There’s a new music video out that’s extremely insulting to Asian/Pacific-Islander women.
Filled with sexually explicit lyrics, the video poses a dilemma for artists who want to decry it. That’s because of the Catch-22 of the Internet; by looking at something, you ultimately are supporting it. On social media, any attention is good attention.
The online magazine Hyphen – Asian America Unabridged tackles the video in a post that (warning: this is something you might not want to open at work) includes a screenshot “from your worst Orientalist nightmare” and an excerpt of the obscene lyrics. But it also describes efforts to counter such messages, including a decision by some artists to posts videos of Asian-American female musicians.

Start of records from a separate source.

Relaxed structures: TaMnCoAl

Biaxial strain was applied to TaMnCoAl in the (110) plane. Positive strain is tensile. The atoms and the rest of the lattice relaxed, so that the only stress is the imposed one.

TaMnCoAl (F-43m), relaxed in HSE06 (our DFT code):
{"group": "F-43m", "cell": {"a": 5.882}, "sites": [["Al", "4b", 0, 0, 0.5], ["Co", "4d", 0.25, 0.25, 0.75], ["Mn", "4c", 0.25, 0.25, 0.25], ["Ta", "4a", 0, 0, 0]]}

TaMnCoAl (F-43m), relaxed in GAM (VASP):
{"group": "F-43m", "cell": {"a": 5.919}, "sites": [["Al", "4b", 0, 0, 0.5], ["Co", "4d", 0.25, 0.25, 0.75], ["Mn", "4c", 0.25, 0.25, 0.25], ["Ta", "4a", 0, 0, 0]]}

TaMnCoAl (F-43m), +0.8% biaxial strain in the (110) plane, relaxed in HSE06 (our DFT code):
{"group": "Imm2", "cell": {"a": 4.141, "b": 4.192, "c": 5.929}, "sites": [["Al", "2a", 0, 0, 0.4998], ["Co", "2b", 0, 0.5, 0.7503], ["Mn", "2b", 0, 0.5, 0.2497], ["Ta", "2a", 0, 0, 0.0001]]}

TaMnCoAl (F-43m), +0.8% biaxial strain in the (110) plane, relaxed in PBEsol (VASP):
{"group": "Imm2", "cell": {"a": 4.132, "b": 4.189, "c": 5.924}, "sites": [["Al", "2a", 0, 0, 0.4999], ["Co", "2b", 0, 0.5, 0.7504], ["Mn", "2b", 0, 0.5, 0.2499], ["Ta", "2a", 0, 0, 0.9999]]}

TaMnCoAl (F-43m), +0.8% biaxial strain in the (110) plane, relaxed in r2SCAN (our DFT code):
{"group": "Imm2", "cell": {"a": 4.15, "b": 4.204, "c": 5.945}, "sites": [["Al", "2a", 0, 0, 0.4998], ["Co", "2b", 0, 0.5, 0.7503], ["Mn", "2b", 0, 0.5, 0.2498], ["Ta", "2a", 0, 0, 0]]}

TaMnCoAl (F-43m), +0.8% biaxial strain in the (110) plane, relaxed in GAM (VASP):
{"group": "Imm2", "cell": {"a": 4.166, "b": 4.219, "c": 5.967}, "sites": [["Al", "2a", 0, 0, 0.4999], ["Co", "2b", 0, 0.5, 0.7505], ["Mn", "2b", 0, 0.5, 0.2497], ["Ta", "2a", 0, 0, 0.9999]]}

TaMnCoAl (F-43m), +1.6% biaxial strain in the (110) plane, relaxed in HSE06 (our DFT code):
{"group": "Imm2", "cell": {"a": 4.123, "b": 4.226, "c": 5.976}, "sites": [["Al", "2a", 0, 0, 0.4995], ["Co", "2b", 0, 0.5, 0.7506], ["Mn", "2b", 0, 0.5, 0.2495], ["Ta", "2a", 0, 0, 0.0003]]}

TaMnCoAl (F-43m), +1.6% biaxial strain in the (110) plane, relaxed in PBEsol (VASP):
{"group": "Imm2", "cell": {"a": 4.109, "b": 4.222, "c": 5.971}, "sites": [["Al", "2a", 0, 0, 0.4997], ["Co", "2b", 0, 0.5, 0.7508], ["Mn", "2b", 0, 0.5, 0.2497], ["Ta", "2a", 0, 0, 0.9998]]}

TaMnCoAl (F-43m), +1.6% biaxial strain in the (110) plane, relaxed in r2SCAN (our DFT code):
{"group": "Imm2", "cell": {"a": 4.129, "b": 4.237, "c": 5.992}, "sites": [["Al", "2a", 0, 0, 0.4996], ["Co", "2b", 0, 0.5, 0.7506], ["Mn", "2b", 0, 0.5, 0.2497], ["Ta", "2a", 0, 0, 0]]}

TaMnCoAl (F-43m), +1.6% biaxial strain in the (110) plane, relaxed in GAM (VASP):
{"group": "Imm2", "cell": {"a": 4.147, "b": 4.253, "c": 6.014}, "sites": [["Al", "2a", 0, 0, 0.4997], ["Co", "2b", 0, 0.5, 0.7511], ["Mn", "2b", 0, 0.5, 0.2493], ["Ta", "2a", 0, 0, 0.9999]]}

TaMnCoAl (F-43m), +2.4% biaxial strain in the (110) plane, relaxed in HSE06 (our DFT code):
{"group": "Imm2", "cell": {"a": 4.105, "b": 4.259, "c": 6.023}, "sites": [["Al", "2a", 0, 0, 0.4993], ["Co", "2b", 0, 0.5, 0.7509], ["Mn", "2b", 0, 0.5, 0.2492], ["Ta", "2a", 0, 0, 0.0005]]}

TaMnCoAl (F-43m), +2.4% biaxial strain in the (110) plane, relaxed in PBEsol (VASP):
{"group": "Imm2", "cell": {"a": 4.085, "b": 4.255, "c": 6.018}, "sites": [["Al", "2a", 0, 0, 0.4995], ["Co", "2b", 0, 0.5, 0.7511], ["Mn", "2b", 0, 0.5, 0.2496], ["Ta", "2a", 0, 0, 0.9997]]}

TaMnCoAl (F-43m), +2.4% biaxial strain in the (110) plane, relaxed in r2SCAN (our DFT code):
{"group": "Imm2", "cell": {"a": 4.109, "b": 4.271, "c": 6.04}, "sites": [["Al", "2a", 0, 0, 0.4994], ["Co", "2b", 0, 0.5, 0.7509], ["Mn", "2b", 0, 0.5, 0.2495], ["Ta", "2a", 0, 0, 0.0001]]}

TaMnCoAl (F-43m), +2.4% biaxial strain in the (110) plane, relaxed in GAM (VASP):
{"group": "Imm2", "cell": {"a": 4.128, "b": 4.286, "c": 6.061}, "sites": [["Al", "2a", 0, 0, 0.4996], ["Co", "2b", 0, 0.5, 0.7516], ["Mn", "2b", 0, 0.5, 0.249], ["Ta", "2a", 0, 0, 0.9998]]}

TaMnCoAl (F-43m), +2.4% biaxial strain in the (110) plane, other dimensions held, relaxed in HSE06 (our DFT code):
{"group": "Imm2", "cell": {"a": 4.159, "b": 4.259, "c": 6.023}, "sites": [["Al", "2a", 0, 0, 0.4995], ["Co", "2b", 0, 0.5, 0.7506], ["Mn", "2b", 0, 0.5, 0.2495], ["Ta", "2a", 0, 0, 0.0004]]}

TaMnCoAl (F-43m), +2.4% biaxial strain in the (110) plane, other dimensions held, relaxed in PBEsol (VASP):
{"group": "Imm2", "cell": {"a": 4.155, "b": 4.255, "c": 6.018}, "sites": [["Al", "2a", 0, 0, 0.4997], ["Co", "2b", 0, 0.5, 0.7506], ["Mn", "2b", 0, 0.5, 0.2498], ["Ta", "2a", 0, 0, 0.9998]]}

TaMnCoAl (F-43m), +2.4% biaxial strain in the (110) plane, other dimensions held, relaxed in r2SCAN (our DFT code):
{"group": "Imm2", "cell": {"a": 4.171, "b": 4.271, "c": 6.04}, "sites": [["Al", "2a", 0, 0, 0.4996], ["Co", "2b", 0, 0.5, 0.7505], ["Mn", "2b", 0, 0.5, 0.2497], ["Ta", "2a", 0, 0, 0.0001]]}

TaMnCoAl (F-43m), +2.4% biaxial strain in the (110) plane, other dimensions held, relaxed in GAM (VASP):
{"group": "Imm2", "cell": {"a": 4.186, "b": 4.286, "c": 6.061}, "sites": [["Al", "2a", 0, 0, 0.4997], ["Co", "2b", 0, 0.5, 0.751], ["Mn", "2b", 0, 0.5, 0.2494], ["Ta", "2a", 0, 0, 0.9999]]}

Among those taking the opportunity to change the conversation is Twin Cities poet Bao Phi, one of the first people to decide to respond to the bile by directing his Facebook friends’ eyes and ears elsewhere. He wrote:
So there’s this video by a racist, sexist, no-talent band that’s been making the rounds… instead of posting that horrible video by that no-talent racist/sexist band (which would rightfully call out their ignorance but would also unfortunately give them hits), I’m going to post a video featuring independent musical Asian American women as an act of solidarity and resistance.
Phi’s post followed with a link to this video:
Frankly I had a blast checking out the music – some familiar, but much of it new to my ears. And no sexism to be found.